17 Aug 2015

China: has there been an official cover-up?

The chief engineer of the Tianjin Environment Protection Bureau, Bao Jingling, says there’s no problem with air pollution after last week’s massive chemical explosion. Luckily the wind is blowing out to sea.

But does anyone believe him? In China they’re calling government information around the disaster the “Pinnochio version of events”. The assumption in China these days is that officials lie and cover up whenever there’s an environmental catastrophe.

Earlier, the Tianjin police department said the danger to the public was “extremely small”. The most popular comment on the post said it was a lie. Another response was: “Bulls***. Everyone in the area can smell it.”

Official records systematically under-estimate air pollution in Beijing by minimising the number of days when it’s acute and downgrading the levels of pollutants in the air. The Tianjin explosion is even worse: residents seem to have been unaware that they were living within a kilometre of a company that imported and exported a million tonnes of dangerous chemicals every year, storing sodium cyanide in the same compound as flammable liquids and compressed gas.

“We don’t know if there will be further leaks in the future. We don’t know anything,” said one of a hundred or so protestors who gathered in front of a hotel where officials were holding a press conference. Chinese journalists have asked the obvious questions: what exactly was being stored? Did government officials know? What are the laws covering the storage of such hazardous materials? The response has been “We will check.” No-one knows, it seems, or if they do, they’re not prepared to say.

Such lack of information contrasts with the government’s extreme efficiency in locking up journalists and activists saying things they don’t like on Weibo, the Chinese equivalent of Twitter.

“You squirrel yourself away and quietly make a post to Weibo, and a few minutes later they know it was you who did it,” wrote journalist Jia Jia. “But days after the explosions, they still don’t know just what on earth Ruihai International Logistics had in their warehouse. Does that sound plausible?”

One reason is the close, often nepotistic and corrupt links between businesspeople and local officials. The chairman of Ruihai Logistics, Li Liang, who is reported to have been arrested, is said by foreign-based Chinese journalists to be the nephew of Li Ruihuan, a retired member of China’s Politburo. The company promises “excellent service, high efficiency, large-scale development,” and boasts about safety inspections but it looks like window dressing. There have been five large explosions at chemical factories in Chinese cities since April and as yet no major enquiry into the safety culture in country.

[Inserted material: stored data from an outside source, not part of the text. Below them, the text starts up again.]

Simulation summary

* wurtzite InN (P63mc, #186), F_N defect, defects of charge +2 at 1×10²⁰ cm⁻³, no scattering by free electrons or holes, mean over crystal directions: PBEsol (partly with r2SCAN force constants) + T-matrix and Boltzmann transport (remark: the same calculation in r2SCAN missed its lab check on dopants that give free carriers; the defect's scattering is probably a little low; the host's gap nearly or wholly closes in this functional) decrease in the lattice contribution to the thermal conductivity at room temperature 53 %, extra thermal resistivity at room temperature 10 m K/kW
* 3C-SiC (F4̄3m), manganese substitutional on carbon, defect charge +1, 2S = 2, off-center Mn (vacancy-interstitial-like geometry), n_def = 1×10²⁰ cm⁻³, phonon-carrier scattering not included: HSE06 (partly with r2SCAN force constants) + T-matrix and Boltzmann transport (remark: the same calculation in r2SCAN missed its lab check on dopants that give free carriers; the defect's scattering is probably a little low; leaves out scattering by the defect's spin or reorientation; may not be converged in the phonon mesh; from a small supercell, whose images affect the defect strongly) decrease in the lattice contribution to the thermal conductivity at room temperature 65 %, extra thermal resistivity at room temperature 3.4 m K/kW
* monoclinic HfO2 (P21/c), C on Hf's site, neutral, C relaxed off the site, like an interstitial beside a vacancy, 1e20 defects/cm³, averaged over directions: PBEsol (partly with r2SCAN force constants) + T-matrix and Boltzmann transport (remark: the same calculation in r2SCAN missed its lab check; the host's anharmonic force constants fit less well than usual) decrease in the lattice contribution to the thermal conductivity at room temperature 28 %, extra thermal resistivity at room temperature 30 m K/kW
* zinc-blende AlAs, B_Al defect, neutral, defect concentration 1 × 10²⁰ cm⁻³: HSE06 (partly with r2SCAN force constants) + T-matrix and Boltzmann transport (remark: the same calculation in r2SCAN missed its lab check) decrease in the lattice contribution to the thermal conductivity at room temperature 44 %, extra thermal resistivity at room temperature 7.9 m K/kW
* wurtzite GaN (P63mc, #186), Be_Ga defect, defects of charge -1 at 1×10²⁰ cm⁻³, no scattering by free electrons or holes, mean over crystal directions: PBEsol (partly with r2SCAN force constants) + T-matrix and Boltzmann transport (remark: the same calculation in r2SCAN missed its lab check on dopants that give free carriers; the defect's scattering is probably a little low) decrease in the lattice contribution to the thermal conductivity at room temperature 33 %, extra thermal resistivity at room temperature 2.2 m K/kW
* α-Al2O3 (R-3c, #167), C_O defect, charge state -1, 1 unpaired electron, free-carrier scattering neglected, defect concentration 1×10²⁰ cm⁻³, directionally averaged: HSE06 (partly with r2SCAN force constants) + T-matrix and Boltzmann transport (remark: the same calculation in r2SCAN missed its lab check on dopants that give free carriers; the defect's scattering is probably a little low; leaves out scattering by the defect's spin or reorientation) decrease in the lattice contribution to the thermal conductivity at room temperature 6.7 %, extra thermal resistivity at room temperature 1.9 m K/kW
* diamond-cubic Ge (Fd-3m), As on Ge's site, charge +1, no free-carrier scattering, 1e20 defects/cm³: HSE06 (partly with r2SCAN force constants) + T-matrix and Boltzmann transport (remark: the same calculation in r2SCAN missed its lab check on dopants that give free carriers) decrease in the lattice contribution to the thermal conductivity at room temperature 4.0 %, extra thermal resistivity at room temperature 0.63 m K/kW
* zinc-blende GaP (F-43m, #216), vanadium replacing gallium, charge state 0, 2 unpaired spins, defect concentration 1e20 cm⁻³: PBEsol (partly with r2SCAN force constants) + T-matrix and Boltzmann transport (remark: the same calculation in r2SCAN missed its lab check; leaves out scattering by the defect's spin or reorientation; from a small supercell, whose images affect the defect strongly) decrease in the lattice contribution to the thermal conductivity at room temperature 41 %, extra thermal resistivity at room temperature 7.2 m K/kW
* rock-salt MgO, Br_O defect, q = +1, defect density 1×10²⁰ cm⁻³, without phonon-carrier scattering: r2SCAN + T-matrix and Boltzmann transport (remark: this method missed its lab check on dopants that give free carriers; the defect's scattering is probably a little low) decrease in the lattice contribution to the thermal conductivity at room temperature 30 %, extra thermal resistivity at room temperature 7.9 m K/kW
* zinc-blende GaAs (F-43m, #216), Ba_Ga defect, charge state -1, off-center Ba, free-carrier scattering neglected, defect concentration 1×10²⁰ cm⁻³: HSE06 (partly with r2SCAN force constants) + T-matrix and Boltzmann transport (remark: the same calculation in r2SCAN missed its lab check on dopants that give free carriers; the defect's scattering is probably a little low; from a small supercell, whose images affect the defect strongly; rough, as an atom is too loosely held to be harmonic) decrease in the lattice contribution to the thermal conductivity at room temperature 67 %, extra thermal resistivity at room temperature 45 m K/kW
* cubic BN (F-43m, #216), O_N defect, q = +1, defect density 1×10²⁰ cm⁻³, without phonon-carrier scattering: HSE06 (partly with r2SCAN force constants) + T-matrix and Boltzmann transport (remark: the same calculation in r2SCAN missed its lab check on dopants that give free carriers; the defect's scattering is probably a little low) decrease in the lattice contribution to the thermal conductivity at room temperature 19 %, extra thermal resistivity at room temperature 0.27 m K/kW
* c-BAs, B vacancy, q = -3, defect density 1×10²⁰ cm⁻³, without phonon-carrier scattering: HSE06 (partly with r2SCAN force constants) + T-matrix and Boltzmann transport (remark: the same calculation in r2SCAN missed its lab check on dopants that give free carriers; from a small supercell, whose images affect the defect strongly; a lower structure may have been missed; this charge state may not be the stable one) decrease in the lattice contribution to the thermal conductivity at room temperature 93 %, extra thermal resistivity at room temperature 7.7 m K/kW
* β-Si3N4, O_i defect, defects of charge -2 at 1×10²⁰ cm⁻³, no scattering by free electrons or holes, mean over crystal directions: HSE06 (partly with r2SCAN force constants) + T-matrix and Boltzmann transport (remark: the same calculation in r2SCAN missed its lab check on dopants that give free carriers; the defect's scattering is probably a little low; this method makes the pure crystal's conductivity far too high; a defect's relative effect may be much too large) decrease in the lattice contribution to the thermal conductivity at room temperature 45 %
* zinc-blende InAs, Ge_In defect, q = +1, defect density 1×10²⁰ cm⁻³, without phonon-carrier scattering: HSE06 (partly with r2SCAN force constants) + T-matrix and Boltzmann transport (remark: the same calculation in r2SCAN missed its lab check on dopants that give free carriers; the defect's scattering is probably a little low) decrease in the lattice contribution to the thermal conductivity at room temperature 21 %, extra thermal resistivity at room temperature 9.7 m K/kW
* zinc-blende Ge0.5Si0.5, Ta_Ge defect, modeled as ordered, net defect charge -1 e, 2S = 2, defects at 1 × 10²⁶ m⁻³, scattering by free carriers omitted: PBEsol (partly with r2SCAN force constants) + T-matrix and Boltzmann transport (remark: the same calculation in r2SCAN missed its lab check on dopants that give free carriers; leaves out scattering by the defect's spin or reorientation; from a small supercell, whose images affect the defect strongly; the real, disordered material conducts heat much less well) decrease in the lattice contribution to the thermal conductivity at room temperature 68 %, extra thermal resistivity at room temperature 20 m K/kW
* corundum-type Ga2O3, Fe_Ga defect, 1×10^20 uncharged defects per cm³, each with 5 unpaired electrons, mean over directions: r2SCAN + T-matrix and Boltzmann transport (remark: this method missed its lab check; leaves out scattering by the defect's spin or reorientation) decrease in the lattice contribution to the thermal conductivity at room temperature 0.46 %, extra thermal resistivity at room temperature 0.29 m K/kW
* rutile SnO2 (P42/mnm, #136), Mo_Sn defect, defects of charge +2 at 1×10²⁰ cm⁻³, no scattering by free electrons or holes, mean over crystal directions: r2SCAN + T-matrix and Boltzmann transport (remark: this method missed its lab check on dopants that give free carriers; the defect's scattering is probably a little low; the change in the bonds probably reaches beyond the atoms calculated) decrease in the lattice contribution to the thermal conductivity at room temperature 28 %, extra thermal resistivity at room temperature 8.2 m K/kW
* rhombohedral GaInZnO4 (R3m, #160), Sb_Ga defect, ordered structure, neutral defects, concentration 1 × 10²⁰ cm⁻³, directionally averaged: r2SCAN + T-matrix and Boltzmann transport (remark: this method missed its lab check; the real, disordered material conducts heat much less well; probably a little high, from the phonon mesh; rough, as an atom is too loosely held to be harmonic) decrease in the lattice contribution to the thermal conductivity at room temperature 42 %, extra thermal resistivity at room temperature 30 m K/kW
* diamond cubic Si (Fd-3m), Ta on Si's site, neutral, 1 unpaired electron, 1e20 defects/cm³: r2SCAN + T-matrix and Boltzmann transport (remark: this method missed its lab check; leaves out scattering by the defect's spin or reorientation; rough, as its electronic state depends on the k-points; sensitive to a small gap between the defect's levels) decrease in the lattice contribution to the thermal conductivity at room temperature 70 %, extra thermal resistivity at room temperature 14 m K/kW
* zinc-blende InP, Pt_In defect, q = -1, defect density 1×10²⁰ cm⁻³, without phonon-carrier scattering: r2SCAN + T-matrix and Boltzmann transport (remark: this method missed its lab check on dopants that give free carriers; the defect's scattering is probably a little low; rough, as its electronic state depends on the k-points) decrease in the lattice contribution to the thermal conductivity at room temperature 70 %, extra thermal resistivity at room temperature 36 m K/kW
* cubic diamond (C), Fe_i defect, q = -2, defect density 1×10²⁰ cm⁻³, without phonon-carrier scattering: HSE06 (partly with r2SCAN force constants) + T-matrix and Boltzmann transport (remark: the same calculation in r2SCAN missed its lab check on dopants that give free carriers; from a small supercell, whose images affect the defect strongly) decrease in the lattice contribution to the thermal conductivity at room temperature 82 %, extra thermal resistivity at room temperature 1.8 m K/kW
* c-In2O3, H_i defect, q = +1, defect density 1×10²⁰ cm⁻³, without phonon-carrier scattering: HSE06 (partly with r2SCAN force constants) + T-matrix and Boltzmann transport (remark: the same calculation in r2SCAN missed its lab check on dopants that give free carriers; the defect's scattering is probably a little low) decrease in the lattice contribution to the thermal conductivity at room temperature 4.2 %, extra thermal resistivity at room temperature 3.5 m K/kW
* wurtzite AlN (P63mc), Bi on Al's site, neutral, 1e20 defects/cm³, averaged over directions: HSE06 (partly with r2SCAN force constants) + T-matrix and Boltzmann transport (remark: the same calculation in r2SCAN missed its lab check) decrease in the lattice contribution to the thermal conductivity at room temperature 72 %, extra thermal resistivity at room temperature 7.6 m K/kW
* zinc-blende BP (F-43m, #216), As_P defect, neutral, defect concentration 1 × 10²⁰ cm⁻³: r2SCAN + T-matrix and Boltzmann transport (remark: this method missed its lab check) decrease in the lattice contribution to the thermal conductivity at room temperature 57 %, extra thermal resistivity at room temperature 2.8 m K/kW
* wurtzite BeO (P63mc, #186), P_O defect, charge state 0, 1 unpaired electron, defect density 1e20 cm⁻³, isotropic average: r2SCAN + T-matrix and Boltzmann transport (remark: this method missed its lab check; leaves out scattering by the defect's spin or reorientation; the change in the bonds probably reaches beyond the atoms calculated) decrease in the lattice contribution to the thermal conductivity at room temperature 64 %, extra thermal resistivity at room temperature 5.0 m K/kW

Yesterday China’s premier, Li Keqiang, visited the site – he waited until the air cleared, said cynics, comparing his slowness to get to Tianjin with his speedy arrival at other disasters.

“We have to assure the public, not only by words but with facts and statistics,” he said. Trouble is, no-one believes the Chinese Communist Party’s facts and statistics and the handling of this deadly incident has done nothing to change that.

Jia Jia berates the online community mourning the dead with emojis of candles rather than asking hard questions. “If we don’t ask why, these incidents will keep happening, one after another,” he said.